2520 is the smallest number that can be divided by each of the numbers from 1 to 10 without any remainder.

What is the smallest positive number that is evenly divisible by all of the numbers from 1 to 20?

I have worked through the problems using Java before, so using the same method as I did before, I just created a loop that iterated, however it seems that my code never ends.

Python:

i = 1
while 1:
    if i%2 == 0 and i%3==0 and i%4==0 and i%5==0 and i%6==0 and i%7==0 and i%8==0 and i%9==0 and i%10==0 and i%11==0 and i%12==0 and i%13==0 and i%14==0 and i%15==0 and i%16==0 and i%17==0 and i%18==0 and i%19==0:
        print i
        break
    i+=1

Java:

public class p5
{
    public static void main(String[] args)
    {
        for (int i=1;;i++)
        {
            if (i%1==0&&i%2==0&&i%3==0&&i%4==0&&i%5==0&&i%6==0&&i%7==0&&i%8==0&&i%9==0&&i%10==0&&i%11==0&&i%12==0&&i%13==0&&i%14==0&&i%15==0&&i%16==0&&i%17==0&&i%18==0&&i%19==0&&i%20==0)
            {
                System.out.println(i);
                break;
            }
        }
    }
}

Java executed that in under 3 seconds on my computer, whereas the Python code never seemed to end.

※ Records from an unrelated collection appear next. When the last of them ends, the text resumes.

ML-r2SCAN+rVV10 with HSE06 band edges predicts that a magnesium antisite on the tellurium site (MgTe) in rock-salt MgTe (remark: further charges may be stable) has a transition level above valence band (+1/0) of 1.22 eV. ML-HSE06 predicts that a lanthanum substitutional on calcium (LaCa) in orthorhombic inverse perovskite Ca3SiO in Pnma (remark: further charges may be stable) has a transition level above valence band (+1/0) of 0.60 eV. ML-HSE06 predicts that a selenium substitutional on oxygen (SeO) in ZnCO3 in R-3c (remark: further charges may be stable) has a transition level above valence band (+1/0) of 1.31 eV. ML-r2SCAN with HSE06 band edges predicts that an aluminum substitutional on zinc (AlZn) in ZnGeO3 in R-3 (remark: further charges may be stable) has a transition level above valence band (+1/0) of 4.46 eV. ML-r2SCAN with HSE06 band edges predicts that an aluminum substitutional on magnesium (AlMg) in MgS in Fm-3m (remark: further charges may be stable) has a transition level above valence band (+1/0) of 3.55 eV. ML-DD-RSH-CAM predicts that a silver substitutional on oxygen (AgO) in Pb2Zn2BaO7 in Cmcm (remark: further charges may be stable) has a transition level above valence band (+1/0) of 2.21 eV. ML-r2SCAN with HSE06 band edges gives Ce on S's site in Ce4PuS10 in I4/m (remark: further charges may be stable) a transition level above valence band (+1/0) of 1.32 eV. ML-HSE06 predicts that an indium substitutional on cadmium (InCd) in Cd4OSe3 in Pmn21 (remark: further charges may be stable) has a transition level above valence band (+1/0) of 1.19 eV. ML-HSE06 gives O vacancy in Bi(KSeO3)(SeO3) in P-6m2 (remark: further charges may be stable) a transition level above valence band (+1/0) of 1.91 eV. ML-r2SCAN with HSE06 band edges gives a thorium substitutional on cadmium (ThCd) in CdGeAs2 in I-42d (remark: further charges may be stable) a transition level above valence band (+1/0) of 0.49 eV. ML-HSE06 gives interstitial H in ZnInGaO4 in R3m (remark: further charges may be stable) a transition level above valence band (+1/0) of 3.04 eV. ML-HSE06 predicts that a fluorine substitutional on oxygen (FO) in NbYO4 in C2/c (remark: further charges may be stable) has a transition level above valence band (+1/0) of 4.09 eV. ML-HSE06 predicts that Nd on Cu's site in Cu2MgGeTe4 in I-42m (remark: further charges may be stable; 4f levels left out) has a transition level above valence band (+1/0) of 0.62 eV. ML-r2SCAN+rVV10 with HSE06 band edges predicts that an antimony substitutional on tin (SbSn) in SnCdP2 in I-42d (remark: further charges may be stable) has a transition level above valence band (+1/0) of 1.17 eV. ML-HSE06 predicts that a cobalt substitutional on zinc (CoZn) in Zn2HgS3 in Fdd2 (remark: further charges may be stable) has a transition level above valence band (+1/0) of 0.01 eV. ML-DD-RSH-CAM gives O vacancy in SrMg5In2Si2O13 in P3 (remark: further charges may be stable) a transition level above valence band (+1/0) of 4.69 eV. ML-DD-RSH-CAM gives O vacancy in RbLi2Ac2VO6 in R-3m (remark: further charges may be stable) a transition level above valence band (+1/0) of 2.98 eV. ML-r2SCAN with HSE06 band edges gives a gallium substitutional on copper (GaCu) in CuBaSeF in P4/nmm (remark: further charges may be stable) a transition level above valence band (+1/0) of 1.09 eV. ML-r2SCAN with HSE06 band edges predicts that an aluminum substitutional on beryllium (AlBe) in ZnBeGe2As4 in I-4 (remark: further charges may be stable) has a transition level above valence band (+1/0) of 1.29 eV. ML-HSE06 predicts that a nitrogen substitutional on silicon (NSi) in SnCd2SiP4 in I-4 (remark: further charges may be stable) has a transition level above valence band (+1/0) of 1.08 eV. ML-r2SCAN with HSE06 band edges gives interstitial W in Gd2WO6 in P42/mnm (remark: further charges may be stable) a transition level above valence band (+1/0) of 3.63 eV. ML-r2SCAN with HSE06 band edges predicts that an iodine substitutional on tellurium (ITe) in Sr2TeF2 in I4/mmm (remark: further charges may be stable) has a transition level above valence band (+1/0) of 2.97 eV. ML-r2SCAN with HSE06 band edges gives a gallium substitutional on strontium (GaSr) in SrO in Fm-3m (remark: further charges may be stable) a transition level above valence band (+1/0) of 3.66 eV. ML-DD-RSH-CAM gives a chlorine substitutional on oxygen (ClO) in ZrO2 in P21/c (remark: further charges may be stable) a transition level above valence band (+1/0) of 5.71 eV. ML-HSE06 gives the phosphorus vacancy (VP) in SnAg3P7 in P21/m (remark: further charges may be stable) a transition level above valence band (+1/0) of 0.49 eV. ML-HSE06 predicts that F on Se's site in Tb3ONSe2 in C2/m (remark: further charges may be stable; 4f levels left out) has a transition level above valence band (+1/0) of 2.88 eV. ML-DD-RSH-CAM predicts that the sulfur vacancy (VS) in In3PS4 in I-43m (remark: further charges may be stable) has a transition level above valence band (+1/0) of 1.03 eV. ML-DD-RSH-CAM gives a silicon substitutional on gallium (SiGa) in GaAgSe2 in I-42d (remark: further charges may be stable) a transition level above valence band (+1/0) of 1.86 eV. ML-HSE06 gives a europium substitutional on zinc (EuZn) in ZnMgSe2 in P-4m2 (remark: further charges may be stable) a transition level above valence band (+1/0) of 0.67 eV. ML-r2SCAN with HSE06 band edges gives a tungsten substitutional on tantalum (WTa) in Ta2O5 in Cm (remark: further charges may be stable) a transition level above valence band (+1/0) of 3.57 eV. ML-DD-RSH-CAM gives an oxygen substitutional on bismuth (OBi) in Bi4Ni4Hf3 in I-42m (remark: further charges may be stable) a transition level above valence band (+1/0) of 0.09 eV. ML-r2SCAN with HSE06 band edges gives a niobium substitutional on cadmium (NbCd) in CdSbS2Cl in Pnma (remark: further charges may be stable) a transition level above valence band (+1/0) of 1.66 eV.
| formula | space group | case | functional | remark | result |
|---|---|---|---|---|---|
| GeNb2O6 | C2/c | - | ML-DFT-HSE06 | - | formation energy -2.39 eV/atom |
| HfO2/crystalline Nb3WC4 interface, with 2 O/nm² at the interface | - | - | ML-DFT-r2SCAN | a learned potential made the glass | unrelaxed work of separation 3.19 J/m² |
| BaCuPt2Cl3O13 | P21 | platinum self-interstitial (Pt_i) | ML-r2SCAN with HSE06 band edges | further charges may be stable | transition level above valence band (+1/0) 1.67 eV |
| orthorhombic Ag2GeO3(011)/cubic CdS(110) interface | - | - | ML-r2SCAN+rVV10 with HSE06 band edges | - | valence offset (film less substrate) 0.22 eV |
| amorphous N68B32 oxide | - | - | ML-r2SCAN+rVV10 | a learned potential made the glass | Young's modulus 38.3 GPa |
| Mg2NbBSe6 | Pnma | at 300 K | ML-r2SCAN+U | - | isotopically pure lattice thermal conductivity 2.49 W/(m K) |
| FeSb2O6 | C2/m | - | ML-r2SCAN+U | without LO-TO splitting | highest zone-center phonon 702 cm-1 |
| LaLuTe3 | P21 | - | ML-r2SCAN+rVV10 | - | electron effective mass 0.52 m_e |
| non-crystalline TiO2–In2O3–SnO2–ZnO (46.4 mol% TiO2, 19 mol% In2O3, 23.8 mol% SnO2, 10.7 mol% ZnO) | - | - | ML-r2SCAN+rVV10 | a learned potential made the glass | Young's modulus 115 GPa |
| CaCdSi2Sb4 | P41212 | - | ML-DFT-r2SCAN | - | shear modulus 17.1 GPa |
| Ga2SbAs | P-4m2 | nitrogen substitutional on antimony (NSb) | ML-DFT-HSE06 | further charges may be stable | transition level above valence band (0/-1) 0.76 eV |
| Ca3Ag2Hg2P4 | P3 | - | ML-r2SCAN+rVV10 | - | bulk modulus 65 GPa |
| In0.625Ga0.375Sb/In0.0625Al0.9375Sb interface, (001) orientation, at the in-plane lattice constant of In0.25Al0.75Sb | - | - | ML-HSE06+SOC | this method failed a lab check | hole barrier from the first layer into the second 0.47 eV |
| Im-3m Ta(110) on F-43m AlP(110) | - | - | ML-r2SCAN+rVV10 | this method failed a lab check | work of separation 2.96 J/m² |
| Sr3CdO4 | Cmmm | - | ML-r2SCAN0 | - | estimated band gap 4.90 eV |
| CrPd4Au3 | Immm | - | ML-DFT-r2SCAN | - | shear modulus 47.0 GPa |
| cubic HoTe(100)/rhombohedral NaHoS2(10-14) junction | - | - | ML-r2SCAN+rVV10 | this method failed a lab check | work of separation 0.58 J/m² |
| SrCeCuTe2S | Cmcm | - | ML-DFT-r2SCAN | - | electron effective mass 0.63 m_e |
| In0.8125Ga0.1875As/In0.75Al0.25P interface, (001) orientation, at the in-plane lattice constant of GaSb | - | - | ML-HSE06+SOC | this method failed a lab check | electron barrier from the first layer into the second 0.75 eV |
| Fr2ZrSi3O9 | P63/m | zirconium-on-silicon antisite defect (ZrSi), in the growth that favours it most | ML-r2SCAN with HSE06 band edges | further charges may be stable | formation energy with Fermi level in mid gap 1.88 eV |
| non-crystalline Ba15Ge49Se36 (at.%) | - | - | ML-r2SCAN with HSE06's shift | a learned potential made the glass; this method failed a lab check | estimated Tauc gap 0.95 eV |
| amorphous Si66Al34 oxynitride with 23% N | - | - | ML-r2SCAN+rVV10 | a learned potential made the glass | density 2.70 g/cm³ |
| Zn0.375Cd0.625S0.0625Se0.9375/ZnS0.0625Se0.9375 interface, (001) orientation, at the in-plane lattice constant of GaSb | - | - | ML-HSE06+SOC | this method failed a lab check | hole barrier from the first layer into the second -0.22 eV |
| NaGe2Cl5 | Imm2 | (001) surface | ML-r2SCAN+rVV10 | - | surface energy 0.15 J/m2 |
| Cu3SbTe3(01-12) surface | R-3 | from the bulk band edges | ML-DFT-r2SCAN | - | ionization potential 4.70 eV |
| Al3PdN3O13(001) surface | Cmce | from the bulk band edges | ML-DFT-HSE06 | - | ionization potential 8.61 eV |
| Ba0.5Pb0.5ZrO3/LaScO3 interface, (001) orientation, at the in-plane lattice constant of BiInO3 | - | - | an ML model of a dielectric-dependent hybrid+SOC | this method failed a lab check | hole barrier from the first layer into the second 0.49 eV |
| Ni7Pb7S11(10-10) surface | P-6m2 | - | ML-RPBE | - | adsorption energy of N by RPBE 1.37 eV |
| Hg0.125Zn0.375Mg0.5S0.4375Se0.5625/ZnS0.5625Te0.4375 interface, (001) orientation, at the in-plane lattice constant of GaAs | - | - | ML-HSE06+SOC | this method failed a lab check | electron barrier from the first layer into the second 0.51 eV |
| Ca2GaNbO6(010) surface | Pc | - | ML-DFT-r2SCAN | - | surface energy 1.29 J/m2 |
| amorphous Al25Sb6Se53Hf16 | - | - | ML-r2SCAN+rVV10 | a learned potential made the glass | Young's modulus 48.8 GPa |
| Ba3Sn2SbO9 | P-3m1 | - | ML-DFT-HSE06 | - | estimated band gap 0.00 eV |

Any tips?

Edit:

Apparently I typed something wrong, which caused it to never end. However, even with the entire thing written correctly (with the same output as my Java), it still took 1 minute and 20 seconds, whereas for Java it took around 1 - 2 seconds. Am I doing anything wrong? Or is Python's performance that bad (which shouldn't be afaik)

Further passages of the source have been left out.